In a letter to Transportation Department Secretary Pete Buttigieg, Warren, a Massachusetts Democrat, said the agency could use its authority over airline certification transfers to stop the merger.

She contends that the elimination of Spirit, a low-cost carrier, would likely lead to higher airline ticket prices, particularly in places where Spirit and JetBlue overlap.

Although the Transportation Department is the primary regulator for the airline industry, it generally defers to the Justice Department to decide whether airline mergers pass muster on U.S. antitrust law.

The Justice Department must go to court to prove that competition would be harmed by a merger. The DOT, however, can just decide that the merger is not in the public interest, an authority it has had since the Federal Aviation Administration was created in 1958.

“DOT has the statutory authority to block mergers that it determines are inconsistent with the public interest at the agency level without having to go to court — a significant advantage over DOJ — and you have an enormous opportunity to protect consumers nationwide by using this authority aggressively,” Warren wrote.

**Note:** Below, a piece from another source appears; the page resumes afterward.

Computed values

formula; space group; system; method; remark; result; experiment
tetragonal Mn2ZnAl; P4/mmm; -; MACE-MPA-0 (machine-learned potential); -; "elastic stiffness c44 118.3 GPa; polycrystalline Poisson's ratio ν (Hill average) 0.267; speed of sound (longitudinal, polycrystalline) 6.053 km/s; transverse elastic wave velocity in the polycrystal 3.414 km/s; θ_D from elastic constants 476.5 K"; -
BiSb3Se3Te3; Pm; sheet, 1 layer; PBE+D3; doubtful; ionization energy 5.01 eV; -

Warren cited Spirit’s own analysis that a JetBlue deal raises antitrust concerns as evidence the agency should find the deal is against the public interest. The airline prepared the analysis for investors in May as shareholders considered competing bids from JetBlue and Frontier Group Holdings Inc.

The DOT declined to comment on the letter, saying in an emailed statement that the agency is looking into the issues involved in the proposed merger. The two airlines didn’t immediately respond to a request for comment.